◆ Exercise directions: Repeat exactly the lines below that lie between the line with "## triclinic C17H22B10 [P-1], at 2 GPa" and the line with "With HSE06, we", counting both of those lines as part of the answer.

◆ Records for the exercise:
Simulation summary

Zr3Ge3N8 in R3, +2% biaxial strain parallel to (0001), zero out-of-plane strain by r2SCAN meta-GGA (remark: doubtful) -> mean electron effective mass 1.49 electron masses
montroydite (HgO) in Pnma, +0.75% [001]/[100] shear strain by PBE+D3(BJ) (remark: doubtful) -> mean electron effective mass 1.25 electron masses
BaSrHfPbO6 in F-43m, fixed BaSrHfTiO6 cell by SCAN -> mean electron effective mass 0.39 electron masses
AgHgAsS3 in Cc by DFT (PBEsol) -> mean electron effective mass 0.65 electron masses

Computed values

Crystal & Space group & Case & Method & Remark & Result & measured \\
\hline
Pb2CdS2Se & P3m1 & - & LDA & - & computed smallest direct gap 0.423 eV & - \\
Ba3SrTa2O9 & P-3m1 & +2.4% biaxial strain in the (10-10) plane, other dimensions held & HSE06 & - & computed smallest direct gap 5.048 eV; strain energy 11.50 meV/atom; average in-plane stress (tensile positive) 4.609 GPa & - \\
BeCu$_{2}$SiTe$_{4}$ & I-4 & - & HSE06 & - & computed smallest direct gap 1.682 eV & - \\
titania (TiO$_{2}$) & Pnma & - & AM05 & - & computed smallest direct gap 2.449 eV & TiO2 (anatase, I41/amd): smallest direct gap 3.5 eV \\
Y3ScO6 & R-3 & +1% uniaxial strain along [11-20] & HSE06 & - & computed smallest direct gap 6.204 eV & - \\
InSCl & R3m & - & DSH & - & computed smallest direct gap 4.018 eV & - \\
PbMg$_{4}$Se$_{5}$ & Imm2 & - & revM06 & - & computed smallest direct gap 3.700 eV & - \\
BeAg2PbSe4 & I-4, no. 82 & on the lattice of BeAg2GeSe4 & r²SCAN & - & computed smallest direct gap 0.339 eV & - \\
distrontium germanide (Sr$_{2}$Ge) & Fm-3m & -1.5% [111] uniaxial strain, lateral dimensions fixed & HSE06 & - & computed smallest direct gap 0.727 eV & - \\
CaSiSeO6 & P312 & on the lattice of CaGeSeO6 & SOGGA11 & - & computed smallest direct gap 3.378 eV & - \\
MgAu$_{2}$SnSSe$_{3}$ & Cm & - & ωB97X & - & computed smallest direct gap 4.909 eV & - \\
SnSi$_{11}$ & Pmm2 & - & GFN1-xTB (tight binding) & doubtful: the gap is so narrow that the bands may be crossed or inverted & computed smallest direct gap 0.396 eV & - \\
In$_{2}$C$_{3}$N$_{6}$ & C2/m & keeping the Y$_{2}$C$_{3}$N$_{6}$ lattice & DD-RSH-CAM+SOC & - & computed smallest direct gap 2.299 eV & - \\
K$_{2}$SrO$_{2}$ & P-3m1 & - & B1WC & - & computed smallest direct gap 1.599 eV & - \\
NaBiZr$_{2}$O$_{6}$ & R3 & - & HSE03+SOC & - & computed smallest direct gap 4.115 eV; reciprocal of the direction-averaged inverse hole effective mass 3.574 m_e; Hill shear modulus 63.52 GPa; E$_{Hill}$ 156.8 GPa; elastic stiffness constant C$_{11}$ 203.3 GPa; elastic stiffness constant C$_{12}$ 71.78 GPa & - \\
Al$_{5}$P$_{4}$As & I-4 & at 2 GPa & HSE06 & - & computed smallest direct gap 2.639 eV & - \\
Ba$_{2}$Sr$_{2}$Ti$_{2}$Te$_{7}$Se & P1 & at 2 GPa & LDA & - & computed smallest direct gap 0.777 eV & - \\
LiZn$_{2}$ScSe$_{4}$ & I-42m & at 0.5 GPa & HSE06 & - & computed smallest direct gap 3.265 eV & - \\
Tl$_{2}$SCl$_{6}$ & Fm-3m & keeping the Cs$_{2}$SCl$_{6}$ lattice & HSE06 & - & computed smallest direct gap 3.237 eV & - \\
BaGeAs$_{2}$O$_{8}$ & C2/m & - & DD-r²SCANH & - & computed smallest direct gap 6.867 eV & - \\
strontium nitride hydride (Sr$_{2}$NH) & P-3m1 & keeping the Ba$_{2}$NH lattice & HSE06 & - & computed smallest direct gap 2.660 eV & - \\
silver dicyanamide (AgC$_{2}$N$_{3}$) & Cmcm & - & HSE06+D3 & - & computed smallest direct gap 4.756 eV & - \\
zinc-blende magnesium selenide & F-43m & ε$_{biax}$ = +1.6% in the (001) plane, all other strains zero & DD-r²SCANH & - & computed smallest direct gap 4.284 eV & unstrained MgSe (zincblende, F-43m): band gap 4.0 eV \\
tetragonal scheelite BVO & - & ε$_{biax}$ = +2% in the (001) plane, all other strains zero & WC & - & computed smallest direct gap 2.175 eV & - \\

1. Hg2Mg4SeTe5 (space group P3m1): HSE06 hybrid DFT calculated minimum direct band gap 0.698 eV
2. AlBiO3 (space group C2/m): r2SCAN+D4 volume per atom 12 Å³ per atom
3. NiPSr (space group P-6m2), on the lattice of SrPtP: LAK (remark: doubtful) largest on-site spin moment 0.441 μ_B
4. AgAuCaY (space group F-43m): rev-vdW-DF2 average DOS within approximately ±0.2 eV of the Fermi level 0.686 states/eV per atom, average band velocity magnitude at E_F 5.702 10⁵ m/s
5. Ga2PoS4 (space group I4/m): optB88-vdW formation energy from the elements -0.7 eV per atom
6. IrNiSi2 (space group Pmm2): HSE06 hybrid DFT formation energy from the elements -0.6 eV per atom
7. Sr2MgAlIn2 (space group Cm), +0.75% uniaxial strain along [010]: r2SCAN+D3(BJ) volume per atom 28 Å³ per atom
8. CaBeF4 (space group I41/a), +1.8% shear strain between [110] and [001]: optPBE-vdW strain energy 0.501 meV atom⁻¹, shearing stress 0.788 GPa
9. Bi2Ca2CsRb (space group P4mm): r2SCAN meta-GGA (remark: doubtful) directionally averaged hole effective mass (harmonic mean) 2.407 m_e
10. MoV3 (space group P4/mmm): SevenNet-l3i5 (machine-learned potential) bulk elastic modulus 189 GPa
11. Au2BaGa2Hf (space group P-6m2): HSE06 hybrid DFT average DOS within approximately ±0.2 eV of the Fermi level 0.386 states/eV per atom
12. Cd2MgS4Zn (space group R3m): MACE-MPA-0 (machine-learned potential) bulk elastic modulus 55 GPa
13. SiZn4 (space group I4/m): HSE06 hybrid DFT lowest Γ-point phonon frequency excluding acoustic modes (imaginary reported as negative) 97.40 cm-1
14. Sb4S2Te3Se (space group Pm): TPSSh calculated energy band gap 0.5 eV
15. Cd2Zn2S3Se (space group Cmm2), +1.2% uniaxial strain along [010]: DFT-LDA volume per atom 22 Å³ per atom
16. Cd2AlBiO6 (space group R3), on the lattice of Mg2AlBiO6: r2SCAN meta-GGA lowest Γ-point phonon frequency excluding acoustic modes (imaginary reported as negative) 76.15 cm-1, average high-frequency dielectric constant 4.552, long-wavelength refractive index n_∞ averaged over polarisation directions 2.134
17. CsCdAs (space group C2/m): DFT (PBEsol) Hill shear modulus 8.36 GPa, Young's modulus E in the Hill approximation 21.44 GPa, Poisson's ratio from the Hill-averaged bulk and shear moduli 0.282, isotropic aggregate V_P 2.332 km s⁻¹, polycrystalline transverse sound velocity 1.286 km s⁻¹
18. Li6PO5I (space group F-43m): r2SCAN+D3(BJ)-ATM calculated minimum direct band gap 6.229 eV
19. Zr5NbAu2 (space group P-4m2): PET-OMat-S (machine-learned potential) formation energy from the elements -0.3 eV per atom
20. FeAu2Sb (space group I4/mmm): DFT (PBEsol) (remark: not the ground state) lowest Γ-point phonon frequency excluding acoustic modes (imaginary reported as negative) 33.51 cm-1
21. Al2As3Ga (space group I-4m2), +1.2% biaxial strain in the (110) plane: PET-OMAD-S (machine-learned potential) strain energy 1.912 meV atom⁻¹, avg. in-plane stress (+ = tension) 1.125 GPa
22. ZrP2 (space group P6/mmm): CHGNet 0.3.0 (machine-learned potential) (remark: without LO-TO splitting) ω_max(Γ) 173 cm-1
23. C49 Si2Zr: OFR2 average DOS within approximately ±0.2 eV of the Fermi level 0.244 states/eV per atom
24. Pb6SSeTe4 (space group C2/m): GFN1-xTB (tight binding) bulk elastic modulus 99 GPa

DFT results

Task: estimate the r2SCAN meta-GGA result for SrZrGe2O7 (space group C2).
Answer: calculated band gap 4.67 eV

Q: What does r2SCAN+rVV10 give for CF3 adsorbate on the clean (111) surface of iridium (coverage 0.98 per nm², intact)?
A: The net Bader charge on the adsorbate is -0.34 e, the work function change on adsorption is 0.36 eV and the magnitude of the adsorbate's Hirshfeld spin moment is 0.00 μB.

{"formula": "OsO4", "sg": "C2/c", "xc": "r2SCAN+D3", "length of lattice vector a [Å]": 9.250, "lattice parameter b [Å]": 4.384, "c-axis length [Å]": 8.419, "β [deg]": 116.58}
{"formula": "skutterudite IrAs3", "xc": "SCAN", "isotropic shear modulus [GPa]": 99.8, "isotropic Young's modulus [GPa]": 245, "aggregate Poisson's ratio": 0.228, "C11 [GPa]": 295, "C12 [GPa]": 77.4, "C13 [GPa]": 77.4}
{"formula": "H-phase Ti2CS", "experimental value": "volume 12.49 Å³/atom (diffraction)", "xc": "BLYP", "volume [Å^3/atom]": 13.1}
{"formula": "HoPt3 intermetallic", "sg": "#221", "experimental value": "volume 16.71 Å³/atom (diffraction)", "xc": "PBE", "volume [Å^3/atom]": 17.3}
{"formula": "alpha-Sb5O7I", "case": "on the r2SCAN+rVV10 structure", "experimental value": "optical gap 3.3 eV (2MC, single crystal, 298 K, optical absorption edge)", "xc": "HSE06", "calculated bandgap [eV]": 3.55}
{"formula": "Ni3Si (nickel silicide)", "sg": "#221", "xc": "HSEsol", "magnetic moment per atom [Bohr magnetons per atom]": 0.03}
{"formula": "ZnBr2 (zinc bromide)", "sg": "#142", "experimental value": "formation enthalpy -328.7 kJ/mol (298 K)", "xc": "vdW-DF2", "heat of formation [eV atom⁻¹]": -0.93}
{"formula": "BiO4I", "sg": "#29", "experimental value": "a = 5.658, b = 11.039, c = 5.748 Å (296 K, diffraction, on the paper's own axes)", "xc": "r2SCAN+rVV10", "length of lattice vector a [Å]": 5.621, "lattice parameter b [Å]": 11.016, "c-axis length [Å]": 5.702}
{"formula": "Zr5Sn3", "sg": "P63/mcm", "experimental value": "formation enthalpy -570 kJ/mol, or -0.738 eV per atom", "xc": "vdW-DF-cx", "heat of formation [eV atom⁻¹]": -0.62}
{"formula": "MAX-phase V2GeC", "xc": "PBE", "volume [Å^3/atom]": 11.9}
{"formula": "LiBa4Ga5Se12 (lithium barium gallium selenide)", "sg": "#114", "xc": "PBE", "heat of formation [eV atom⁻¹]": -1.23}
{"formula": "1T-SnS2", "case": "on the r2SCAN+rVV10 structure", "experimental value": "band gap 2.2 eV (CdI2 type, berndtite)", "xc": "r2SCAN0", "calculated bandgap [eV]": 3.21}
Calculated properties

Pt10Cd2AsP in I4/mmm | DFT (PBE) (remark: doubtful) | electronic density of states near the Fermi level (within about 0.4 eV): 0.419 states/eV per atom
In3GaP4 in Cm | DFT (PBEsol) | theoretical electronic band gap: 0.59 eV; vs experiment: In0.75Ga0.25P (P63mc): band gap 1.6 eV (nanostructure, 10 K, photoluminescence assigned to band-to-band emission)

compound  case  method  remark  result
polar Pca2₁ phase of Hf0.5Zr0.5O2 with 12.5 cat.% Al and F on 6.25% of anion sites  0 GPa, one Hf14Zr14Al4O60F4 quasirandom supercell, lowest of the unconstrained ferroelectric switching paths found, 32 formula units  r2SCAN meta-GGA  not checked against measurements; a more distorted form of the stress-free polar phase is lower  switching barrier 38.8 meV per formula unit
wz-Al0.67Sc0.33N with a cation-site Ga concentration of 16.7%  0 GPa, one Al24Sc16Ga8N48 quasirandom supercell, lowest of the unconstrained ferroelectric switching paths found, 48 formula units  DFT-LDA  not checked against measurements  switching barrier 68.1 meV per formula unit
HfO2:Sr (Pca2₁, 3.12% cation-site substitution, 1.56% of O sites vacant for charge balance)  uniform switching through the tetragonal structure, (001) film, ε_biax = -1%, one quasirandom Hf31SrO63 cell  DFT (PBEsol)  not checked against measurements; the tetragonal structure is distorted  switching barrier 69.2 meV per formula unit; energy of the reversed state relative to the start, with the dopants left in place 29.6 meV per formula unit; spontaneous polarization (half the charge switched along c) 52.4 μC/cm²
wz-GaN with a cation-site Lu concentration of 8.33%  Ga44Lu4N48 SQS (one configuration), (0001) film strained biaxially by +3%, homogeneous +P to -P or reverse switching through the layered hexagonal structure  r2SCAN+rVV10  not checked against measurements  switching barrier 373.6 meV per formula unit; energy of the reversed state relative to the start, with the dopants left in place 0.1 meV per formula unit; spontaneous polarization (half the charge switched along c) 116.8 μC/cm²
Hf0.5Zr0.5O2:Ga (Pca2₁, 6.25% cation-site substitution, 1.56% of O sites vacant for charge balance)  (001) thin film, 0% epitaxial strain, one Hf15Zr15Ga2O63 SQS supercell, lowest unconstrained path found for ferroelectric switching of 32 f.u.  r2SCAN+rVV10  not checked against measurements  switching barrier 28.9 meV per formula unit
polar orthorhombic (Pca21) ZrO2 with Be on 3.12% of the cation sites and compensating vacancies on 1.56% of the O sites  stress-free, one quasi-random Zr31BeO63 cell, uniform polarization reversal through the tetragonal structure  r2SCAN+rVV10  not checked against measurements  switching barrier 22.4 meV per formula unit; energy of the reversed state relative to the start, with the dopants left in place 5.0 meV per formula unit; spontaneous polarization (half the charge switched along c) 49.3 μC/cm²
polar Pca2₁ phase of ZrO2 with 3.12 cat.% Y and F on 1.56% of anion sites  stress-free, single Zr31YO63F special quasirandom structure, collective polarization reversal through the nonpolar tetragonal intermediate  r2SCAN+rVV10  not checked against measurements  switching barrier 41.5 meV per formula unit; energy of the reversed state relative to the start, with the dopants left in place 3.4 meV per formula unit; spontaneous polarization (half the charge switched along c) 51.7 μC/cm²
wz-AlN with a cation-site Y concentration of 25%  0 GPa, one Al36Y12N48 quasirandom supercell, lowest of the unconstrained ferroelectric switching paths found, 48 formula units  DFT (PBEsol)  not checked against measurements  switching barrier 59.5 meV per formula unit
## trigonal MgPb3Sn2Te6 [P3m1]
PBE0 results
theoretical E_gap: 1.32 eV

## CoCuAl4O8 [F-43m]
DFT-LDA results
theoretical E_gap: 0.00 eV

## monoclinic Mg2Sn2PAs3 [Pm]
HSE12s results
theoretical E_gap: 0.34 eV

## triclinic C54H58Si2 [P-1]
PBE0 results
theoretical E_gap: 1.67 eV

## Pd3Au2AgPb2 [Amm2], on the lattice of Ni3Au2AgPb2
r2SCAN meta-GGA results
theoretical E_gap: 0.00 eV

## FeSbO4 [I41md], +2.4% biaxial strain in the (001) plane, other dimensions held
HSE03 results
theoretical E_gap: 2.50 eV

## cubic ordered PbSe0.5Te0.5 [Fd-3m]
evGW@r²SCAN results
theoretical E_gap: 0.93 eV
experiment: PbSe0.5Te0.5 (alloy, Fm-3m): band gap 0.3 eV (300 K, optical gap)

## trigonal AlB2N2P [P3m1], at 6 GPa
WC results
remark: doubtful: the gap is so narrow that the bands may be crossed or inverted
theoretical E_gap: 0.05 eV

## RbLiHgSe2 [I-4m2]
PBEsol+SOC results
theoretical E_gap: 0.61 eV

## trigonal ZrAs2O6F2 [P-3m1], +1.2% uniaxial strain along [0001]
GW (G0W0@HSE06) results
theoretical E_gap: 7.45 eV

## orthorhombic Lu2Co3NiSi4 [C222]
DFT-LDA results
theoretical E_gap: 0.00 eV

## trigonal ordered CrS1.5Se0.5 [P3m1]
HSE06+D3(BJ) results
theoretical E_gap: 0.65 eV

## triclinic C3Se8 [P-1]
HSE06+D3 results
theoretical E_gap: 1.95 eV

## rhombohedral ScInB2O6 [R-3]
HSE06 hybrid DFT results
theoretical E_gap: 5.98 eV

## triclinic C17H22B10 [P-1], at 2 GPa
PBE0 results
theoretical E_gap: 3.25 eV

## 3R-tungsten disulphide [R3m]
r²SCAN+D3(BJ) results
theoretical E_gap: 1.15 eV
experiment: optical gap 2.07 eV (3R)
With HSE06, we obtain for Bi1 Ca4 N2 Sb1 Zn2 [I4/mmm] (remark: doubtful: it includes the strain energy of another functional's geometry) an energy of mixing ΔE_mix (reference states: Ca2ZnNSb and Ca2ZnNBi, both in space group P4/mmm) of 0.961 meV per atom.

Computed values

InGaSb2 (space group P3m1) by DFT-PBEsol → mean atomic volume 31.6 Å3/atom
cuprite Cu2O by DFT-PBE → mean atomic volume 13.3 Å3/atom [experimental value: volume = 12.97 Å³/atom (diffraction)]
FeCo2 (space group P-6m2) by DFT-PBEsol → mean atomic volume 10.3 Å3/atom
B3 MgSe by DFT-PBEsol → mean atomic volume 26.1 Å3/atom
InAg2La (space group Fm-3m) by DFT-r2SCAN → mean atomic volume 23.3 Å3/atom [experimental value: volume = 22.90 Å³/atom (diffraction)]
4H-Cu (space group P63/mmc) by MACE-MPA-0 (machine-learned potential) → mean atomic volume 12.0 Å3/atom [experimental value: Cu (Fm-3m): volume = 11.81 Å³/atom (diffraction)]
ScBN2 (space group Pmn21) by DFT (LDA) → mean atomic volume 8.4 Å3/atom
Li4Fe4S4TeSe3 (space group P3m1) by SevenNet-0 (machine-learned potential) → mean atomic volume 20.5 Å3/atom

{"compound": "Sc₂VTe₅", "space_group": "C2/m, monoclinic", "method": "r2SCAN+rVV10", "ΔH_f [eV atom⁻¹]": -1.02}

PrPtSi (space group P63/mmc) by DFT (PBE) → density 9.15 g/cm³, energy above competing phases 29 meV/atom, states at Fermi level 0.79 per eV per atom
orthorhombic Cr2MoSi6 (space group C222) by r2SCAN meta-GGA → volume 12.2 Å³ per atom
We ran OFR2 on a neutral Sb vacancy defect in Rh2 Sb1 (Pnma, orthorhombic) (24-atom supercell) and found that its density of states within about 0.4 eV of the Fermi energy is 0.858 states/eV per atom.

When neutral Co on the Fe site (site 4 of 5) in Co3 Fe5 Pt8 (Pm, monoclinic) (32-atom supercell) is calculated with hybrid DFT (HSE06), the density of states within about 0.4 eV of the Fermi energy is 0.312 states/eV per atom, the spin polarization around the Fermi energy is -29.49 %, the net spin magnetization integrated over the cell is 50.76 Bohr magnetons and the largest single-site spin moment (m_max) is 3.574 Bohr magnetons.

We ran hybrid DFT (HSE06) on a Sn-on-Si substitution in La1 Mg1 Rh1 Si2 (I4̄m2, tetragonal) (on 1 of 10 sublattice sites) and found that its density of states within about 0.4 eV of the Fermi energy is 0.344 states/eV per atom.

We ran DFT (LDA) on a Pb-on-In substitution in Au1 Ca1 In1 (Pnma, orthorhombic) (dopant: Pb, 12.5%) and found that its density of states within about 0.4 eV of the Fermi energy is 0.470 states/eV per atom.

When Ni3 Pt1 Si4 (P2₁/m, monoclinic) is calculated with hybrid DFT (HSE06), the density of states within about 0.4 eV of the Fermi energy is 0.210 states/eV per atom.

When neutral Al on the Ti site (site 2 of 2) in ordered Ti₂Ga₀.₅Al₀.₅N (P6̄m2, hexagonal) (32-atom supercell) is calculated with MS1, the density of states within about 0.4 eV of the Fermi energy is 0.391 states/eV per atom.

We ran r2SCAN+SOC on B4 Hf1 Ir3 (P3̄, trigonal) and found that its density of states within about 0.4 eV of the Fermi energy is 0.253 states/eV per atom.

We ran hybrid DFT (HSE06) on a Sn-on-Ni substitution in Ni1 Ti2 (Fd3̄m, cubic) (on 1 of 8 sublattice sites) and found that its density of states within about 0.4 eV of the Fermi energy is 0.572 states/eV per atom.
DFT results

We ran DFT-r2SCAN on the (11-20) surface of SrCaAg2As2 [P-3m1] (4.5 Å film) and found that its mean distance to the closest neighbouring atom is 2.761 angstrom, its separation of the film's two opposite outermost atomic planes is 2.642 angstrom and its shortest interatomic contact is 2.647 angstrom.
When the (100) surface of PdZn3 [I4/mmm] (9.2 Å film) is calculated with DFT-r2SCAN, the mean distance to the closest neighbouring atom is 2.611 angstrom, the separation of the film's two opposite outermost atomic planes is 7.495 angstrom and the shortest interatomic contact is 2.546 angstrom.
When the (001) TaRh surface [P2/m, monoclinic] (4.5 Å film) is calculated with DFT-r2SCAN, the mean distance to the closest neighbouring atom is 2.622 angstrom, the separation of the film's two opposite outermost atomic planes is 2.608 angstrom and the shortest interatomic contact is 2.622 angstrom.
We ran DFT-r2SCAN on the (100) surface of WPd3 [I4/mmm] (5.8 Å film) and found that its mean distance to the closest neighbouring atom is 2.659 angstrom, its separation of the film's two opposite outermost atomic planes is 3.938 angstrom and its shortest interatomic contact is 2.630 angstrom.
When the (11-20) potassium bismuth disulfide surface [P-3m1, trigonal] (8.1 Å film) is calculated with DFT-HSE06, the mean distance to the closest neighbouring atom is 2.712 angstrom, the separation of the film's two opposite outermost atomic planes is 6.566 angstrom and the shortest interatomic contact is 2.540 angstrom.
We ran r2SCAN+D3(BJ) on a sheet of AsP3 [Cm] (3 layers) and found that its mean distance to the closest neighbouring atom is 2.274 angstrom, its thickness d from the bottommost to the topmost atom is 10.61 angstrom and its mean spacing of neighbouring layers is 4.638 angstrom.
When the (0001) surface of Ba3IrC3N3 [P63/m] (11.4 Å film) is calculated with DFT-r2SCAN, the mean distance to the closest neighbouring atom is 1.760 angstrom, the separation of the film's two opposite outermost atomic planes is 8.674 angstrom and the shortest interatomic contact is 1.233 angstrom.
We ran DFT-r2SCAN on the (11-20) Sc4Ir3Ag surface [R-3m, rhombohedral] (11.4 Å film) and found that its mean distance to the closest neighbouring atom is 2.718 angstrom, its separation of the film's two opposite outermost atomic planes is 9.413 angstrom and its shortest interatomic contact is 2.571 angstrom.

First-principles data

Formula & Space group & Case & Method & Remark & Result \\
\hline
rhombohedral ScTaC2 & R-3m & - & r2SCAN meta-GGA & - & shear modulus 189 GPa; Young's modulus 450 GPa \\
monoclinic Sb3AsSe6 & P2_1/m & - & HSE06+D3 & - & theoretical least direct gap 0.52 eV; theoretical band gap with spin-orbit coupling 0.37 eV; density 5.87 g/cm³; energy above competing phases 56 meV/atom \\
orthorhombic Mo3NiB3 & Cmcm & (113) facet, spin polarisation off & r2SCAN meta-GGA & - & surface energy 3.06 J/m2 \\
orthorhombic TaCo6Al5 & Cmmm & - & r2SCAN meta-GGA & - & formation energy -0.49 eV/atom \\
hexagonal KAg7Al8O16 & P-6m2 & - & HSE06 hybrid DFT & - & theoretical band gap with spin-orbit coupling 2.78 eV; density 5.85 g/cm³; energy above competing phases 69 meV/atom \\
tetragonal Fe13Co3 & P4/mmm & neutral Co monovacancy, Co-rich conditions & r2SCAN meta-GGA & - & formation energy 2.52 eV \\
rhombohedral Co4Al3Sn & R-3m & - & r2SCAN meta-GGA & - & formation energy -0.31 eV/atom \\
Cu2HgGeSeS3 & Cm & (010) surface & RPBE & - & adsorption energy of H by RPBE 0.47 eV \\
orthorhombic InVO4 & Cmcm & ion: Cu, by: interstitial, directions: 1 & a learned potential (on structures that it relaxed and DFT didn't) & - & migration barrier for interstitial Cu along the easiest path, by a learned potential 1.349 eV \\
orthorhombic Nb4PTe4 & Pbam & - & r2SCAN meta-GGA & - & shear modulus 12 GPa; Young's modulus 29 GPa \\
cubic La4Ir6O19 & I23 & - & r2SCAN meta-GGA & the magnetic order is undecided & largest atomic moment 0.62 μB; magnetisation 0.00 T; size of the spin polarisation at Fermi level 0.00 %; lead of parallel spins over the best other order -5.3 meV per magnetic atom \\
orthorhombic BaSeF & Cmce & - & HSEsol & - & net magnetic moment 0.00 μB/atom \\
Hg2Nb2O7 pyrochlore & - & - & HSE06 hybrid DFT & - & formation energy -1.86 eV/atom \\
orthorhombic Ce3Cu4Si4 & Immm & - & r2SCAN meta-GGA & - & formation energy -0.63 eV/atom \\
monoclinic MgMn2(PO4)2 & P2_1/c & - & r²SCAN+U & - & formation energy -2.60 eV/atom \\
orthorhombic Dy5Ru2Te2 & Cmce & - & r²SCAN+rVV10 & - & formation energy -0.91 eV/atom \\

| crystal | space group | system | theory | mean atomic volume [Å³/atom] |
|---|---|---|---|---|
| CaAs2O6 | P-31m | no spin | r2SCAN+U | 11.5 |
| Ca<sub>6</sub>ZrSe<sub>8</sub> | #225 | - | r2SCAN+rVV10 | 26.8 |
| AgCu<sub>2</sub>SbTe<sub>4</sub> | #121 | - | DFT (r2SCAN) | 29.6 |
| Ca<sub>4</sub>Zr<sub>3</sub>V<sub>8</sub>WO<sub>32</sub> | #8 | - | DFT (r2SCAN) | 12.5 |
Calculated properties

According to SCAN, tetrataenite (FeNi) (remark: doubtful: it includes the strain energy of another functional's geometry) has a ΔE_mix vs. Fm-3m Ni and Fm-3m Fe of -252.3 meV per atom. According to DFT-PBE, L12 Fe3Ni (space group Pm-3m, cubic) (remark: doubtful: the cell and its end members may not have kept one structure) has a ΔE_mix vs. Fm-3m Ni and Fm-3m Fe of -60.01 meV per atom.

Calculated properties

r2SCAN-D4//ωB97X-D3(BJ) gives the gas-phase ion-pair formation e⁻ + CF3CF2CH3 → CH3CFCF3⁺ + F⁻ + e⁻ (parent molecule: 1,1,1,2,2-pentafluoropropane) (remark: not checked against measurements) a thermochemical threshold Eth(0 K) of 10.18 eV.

◆ Task result:
## triclinic C17H22B10 [P-1], at 2 GPa
PBE0 results
theoretical E_gap: 3.25 eV

## 3R-tungsten disulphide [R3m]
r²SCAN+D3(BJ) results
theoretical E_gap: 1.15 eV
experiment: optical gap 2.07 eV (3R)
With HSE06, we obtain for Bi1 Ca4 N2 Sb1 Zn2 [I4/mmm] (remark: doubtful: it includes the strain energy of another functional's geometry) an energy of mixing ΔE_mix (reference states: Ca2ZnNSb and Ca2ZnNBi, both in space group P4/mmm) of 0.961 meV per atom.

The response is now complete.